Zakhar Prilepin, a popular conservative writer, said in a post on his Telegram channel that Mr. Dugin and his daughter were at a nationalist festival on Saturday but had left in different cars. Russian state media described the festival as a relatively low-security event. The state-run news agency Tass cited an unnamed law-enforcement source as saying that there were no security checks at the entrance to the parking lot where the car driven by Ms. Dugina had been parked.

Moscow News Agency, via Reuters

The incident came as the Kremlin faces intensifying questions over its war effort in Ukraine and why it is not doing more to prevent attacks deep behind the front lines. Prominent supporters of the war — already angry over recent Ukrainian sabotage attacks in Crimea — quickly took to social media with claims that Ukraine was behind Ms. Dugina’s death.

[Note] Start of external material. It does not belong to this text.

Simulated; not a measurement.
{"formula": "La3Pd2B2N3", "space_group": "I4/mmm", "property": "relaxed structure and formation energy", "method": {"name": "r²SCAN", "program": "dft", "known_error": "On compounds other than oxides and halides in our tests, it missed measured formation enthalpies by 0.06 eV per atom and volumes by 1.6% on average. Its competing phases and elements may have used any of our builds. Put on one zero, their energies agreed within 0.13 meV per atom in nine of ten, but about one magnetic run in fifty ended in another state."}, "notes": ["A learned potential took the relaxation's first steps, and DFT finished it. No distortion of lower symmetry was looked for, except any that an order of spins or orbitals brings, so the crystal may be unstable against one.", "The hull is built from a list of measured and predicted phases of these elements, in the same method. Most of those were relaxed by a learned potential and then loosely by DFT, which in a few left the potential's cell as it was.", "In our tests the cohesive energies of 22 transition metals missed by 0.4 eV per atom on average, and a compound carries its elements' errors in proportion.", "The states at the Fermi level are averaged over about 0.1 eV.", "A label such as La1 counts that element's sites, in the structure's order.", "Our list of phases has no other structure of this formula, so none was compared."], "structure": {"cell": {"a": 3.82, "c": 20.964}, "sites": [["La", "2a", 0, 0, 0], ["La", "4e", 0, 0, 0.3775], ["Pd", "4d", 0, 0.5, 0.25], ["B", "4e", 0, 0, 0.1883], ["N", "2b", 0, 0, 0.5], ["N", "4e", 0, 0, 0.1211]], "relaxed_in": "r²SCAN", "before_relaxation": {"source": "a calculated one from the Alexandria database", "space_group": "I4/mmm", "cell": {"a": 3.839, "c": 20.939}, "sites": [["La", "2a", 0, 0, 0], ["La", "4e", 0, 0, 0.3778], ["Pd", "4d", 0, 0.5, 0.25], ["B", "4e", 0, 0, 0.1886], ["N", "2b", 0, 0, 0.5], ["N", "4e", 0, 0, 0.1211]]}}, "values": {"formation_energy_eV_per_atom": -1.21, "energy_above_hull_meV_per_atom": 71, "cohesive_energy_eV_per_atom": 5.88, "band_gap_eV": 0.0, "states_at_fermi_level_per_eV_per_atom": 0.38, "unenhanced_sommerfeld_coefficient_mJ_per_K2_per_mol_of_atoms": 0.9, "density_g_per_cm3": 7.52, "volume_Å3_per_atom": 15.3, "magnetic_order": "none", "dimensions_of_bonding": 3, "is_polar": false, "nearest_neighbours_Å": {"B–N": 1.41, "Pd–B": 2.31, "La–N": 2.54}, "neighbours": {"La1": "6 N (2 at 2.54 and 4 at 2.70 Å) and 12 La (8 at 3.73 and 4 at 3.82 Å) [LaN₆ octahedron]", "La2": "5 N (1 at 2.57 and 4 at 2.70 Å), 4 B at 3.03 Å, 4 Pd at 3.28 Å and 8 La (4 at 3.73 and 4 at 3.82 Å)", "Pd": "4 B at 2.31 Å, 4 Pd at 2.70 Å and 4 La at 3.28 Å [PdB₄ tetrahedron]", "B": "1 N at 1.41 Å and 4 Pd at 2.31 Å", "N1": "6 La (2 at 2.57 and 4 at 2.70 Å)", "N2": "1 B at 1.41 Å and 5 La (1 at 2.54 and 4 at 2.70 Å)"}, "lowest_mixture_of_other_formulas": [{"formula": "LaBN2", "space_group": "P-1", "share_of_atoms": 0.427, "formation_energy_eV_per_atom": -1.564, "structure_is_from": "the Materials Project"}, {"formula": "La3Pd5", "space_group": "Fdd2", "share_of_atoms": 0.32, "formation_energy_eV_per_atom": -0.879, "structure_is_by_analogy": true}, {"formula": "La3B2N4", "space_group": "Immm", "share_of_atoms": 0.195, "formation_energy_eV_per_atom": -1.514, "structure_is_from": "the Materials Project"}, {"formula": "LaB6", "space_group": "Pm-3m", "share_of_atoms": 0.058, "formation_energy_eV_per_atom": -0.628, "structure_is_from": "the Materials Project"}], "energy_above_that_mixture_meV_per_atom": 71}, "notes_on_the_results": {"notes": ["Through its 6 N, La1 shares edges with 12 La, and corners with 4 La (La–N–La 180°). Through its 5 N, La2 shares edges with 8 La, and corners with 5 La (La–N–La 179 to 180°). That count leaves out Pd and B.", "The formation energy is relative to double hcp La, fcc Pd (ferromagnetic in r²SCAN, unlike the real metal; the moments lower that metal by about 10 meV per Pd atom), α-rhombohedral B and N₂ molecules.", "No lower state came from starting with parallel spins."]}, "run_times": {"relaxation_and_ground_state": ["The learned potential PET-MAD, first guess at the structure, which DFT may not use (10 atoms): 14 s on 4 vCPUs (AMD EPYC).", "r²SCAN single point, 5 runs (10 atoms): from 8 s (243 k-points, light settings) to 15 s (675 k-points) on 4 vCPUs (AMD EPYC), summing to 64 s.", "r²SCAN relaxation (10 atoms, 256 k-points, 6 steps): 18 s on 4 vCPUs (AMD EPYC).", "r²SCAN relaxation (10 atoms, 675 k-points, 5 steps): 12 s on 16 vCPUs (AMD EPYC).", "r²SCAN single point with band energies (10 atoms, 288 k-points, bands at 157 k-points): 10 s on 16 vCPUs (AMD EPYC).", "Together these used 12 vCPU-minutes."]}}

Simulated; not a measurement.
{"formula": "Rb2TiSi6O15", "space_group": "Cc", "property": "orbital make-up of the electronic states", "method": {"name": "r²SCAN, with Löwdin's projections of the states", "program": "our DFT code", "known_error": "In our tests on 61 crystals, our DFT code and VASP agreed within 0.05 eV on a centre and 1 point on a share nine times in ten, but another choice of orbitals often changes a share by 10 to 60% of itself, and typically moves a centre by 0.1 eV, or by 0.3 for an early metal's d and 0.7 for a metal's p."}, "notes": ["Our DFT code projects the states on free atoms' orbitals, made orthogonal by Löwdin's method, and our own script averages over energy, so counts and shares are approximate.", "A shell's centre is the mean energy of the middle 80% of its filled states, over all its element's atoms, and its marks are the means around their 10% and 90% points. Its count includes its share of the bonds, so a formally empty shell has one too.", "What a shell has below the lowest energy that is counted, as in the 2s bands of N, O and F, is left out, so its count can be short.", "Energies are from the valence-band top, and states are counted down to −12 eV, or −17 for Rb 4p. A shell may have gaps between its marks, so its centre is a mean and needn't be a level. Weight in a distant band can pull a mark far out, and the centre too.", "The shares of the highest filled and the lowest empty state are means over any states that are degenerate with them. Those within 0.3 eV can differ, since a flatter band nearby can outweigh that state.", "The rest of the states lies in shells that aren't named, such as most elements' outer s, or in no orbital, as between the atoms. Most metals' empty p shells aren't projected on, so their neighbours' counts and shares take in part of that weight.", "These states are calculated without spin–orbit coupling, which would split Rb 4p.", "The remaining notes are on the crystal's structure and ground state.", "In a wide-gap oxide of Ti, V, Nb, Ta, Mo or W, the gap in r²SCAN is typically 0 to 15% below the measured edge of absorption, by our tests."], "values": {"filled_shells": {"Rb 4p": {"electrons_per_atom": 6.0, "centre_eV": -8.48, "lower_mark_eV": -8.6, "upper_mark_eV": -8.3}, "Ti 3d": {"electrons_per_atom": 1.9, "centre_eV": -3.02, "lower_mark_eV": -4.7, "upper_mark_eV": -1.3}, "Si 3p": {"electrons_per_atom": 0.9, "centre_eV": -4.73, "lower_mark_eV": -7.4, "upper_mark_eV": -1.9}, "O 2p": {"electrons_per_atom": 5.2, "centre_eV": -2.74, "lower_mark_eV": -6.6, "upper_mark_eV": -0.5}}, "shares_within_0.3_eV_of_the_valence_band_top_percent": {"O 2p": 96, "Si 3p": 1, "the rest": 2}, "shares_within_0.3_eV_of_the_conduction_band_bottom_percent": {"Ti 3d": 81, "O 2p": 13, "Si 3p": 2, "the rest": 3}, "shares_of_the_highest_filled_state_percent": {"O 2p": 97, "Si 3p": 1, "the rest": 2}, "shares_of_the_lowest_empty_state_percent": {"Ti 3d": 82, "O 2p": 11, "Si 3p": 2, "the rest": 4}}, "structure": {"cell": {"a": 12.765, "b": 7.346, "c": 15.123, "beta": 105.09}, "sites": [["Rb", "4a", 0, 0.1237, 0], ["Rb", "4a", 0.0167, 0.3682, 0.3319], ["Ti", "4a", 0.283, 0.2601, 0.9274], ["Si", "4a", 0.0578, 0.1787, 0.7673], ["Si", "4a", 0.2222, 0.4315, 0.5615], ["Si", "4a", 0.2359, 0.0743, 0.2778], ["Si", "4a", 0.2871, 0.0278, 0.5906], ["Si", "4a", 0.3242, 0.4488, 0.2665], ["Si", "4a", 0.4962, 0.1022, 0.0775], ["O", "4a", 0.0443, 0.3012, 0.6762], ["O", "4a", 0.0971, 0.4997, 0.5501], ["O", "4a", 0.1057, 0.0214, 0.2498], ["O", "4a", 0.1343, 0.2765, 0.8545], ["O", "4a", 0.2164, 0.2096, 0.556], ["O", "4a", 0.2374, 0.1405, 0.027], ["O", "4a", 0.2364, 0.2968, 0.2808], ["O", "4a", 0.2694, 0.4937, 0.9811], ["O", "4a", 0.2897, 0.0074, 0.1972], ["O", "4a", 0.2975, 0.4886, 0.6608], ["O", "4a", 0.2981, 0.02, 0.8716], ["O", "4a", 0.3355, 0.3819, 0.8336], ["O", "4a", 0.4148, 0.0625, 0.5914], ["O", "4a", 0.4369, 0.2398, 0.9991], ["O", "4a", 0.441, 0.3445, 0.2892]], "relaxed_in": "r²SCAN", "starting_structure": "a measured one from the Crystallography Open Database"}, "ground_state": {"method": "r²SCAN", "program": "our DFT code", "energy_above_hull_meV_per_atom": 0, "magnetic_order": "none"}, "notes_on_the_results": {"notes": ["The highest energy at which Rb 4p holds most of the states is −8.29 eV, with no empty range between that and the next filled states."]}, "run_times": {"this_property": ["Our DFT code, r²SCAN single point with density of states (48 atoms, 48 k-points, 324-point k-mesh for the density of states): 4.8 min on 16 vCPUs (AMD EPYC)."]}}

“Ukraine certainly had nothing to do with yesterday’s explosion,” Mykhailo Podolyak, an adviser to Ukraine’s president, said in televised comments on Sunday morning. “We are not a criminal state like the Russian Federation, much less a terrorist one.”

Denis Pushilin, the head of Russia-backed separatists in the Donetsk region of eastern Ukraine, wrote on the Telegram social network that the “terrorists of the Ukrainian regime” were behind the car bombing.

The Russian Foreign Ministry’s spokeswoman, Maria V. Zakharova, stopped short of accusing Ukraine. But she wrote on Telegram that if Ukraine was indeed responsible, “then we have to be talking about a policy of state terrorism being realized by the Kyiv regime.”

“We are waiting for the results of the investigation,” she wrote.

While it remained unclear how or if Mr. Putin would respond to Ms. Dugina’s death, the calls for vengeance underscored how the Ukrainian invasion’s most fervent supporters could still become inconvenient allies for the Kremlin — especially if the Russian leader seeks to avoid an escalation of the war.

“For the Kremlin, any ideologized people can be both useful and dangerous,” said Marat Guelman, a Russian political expert now based in Montenegro who advised the Kremlin in the early years of Mr. Putin’s rule. “Right now, they are useful. But soon they will become dangerous.”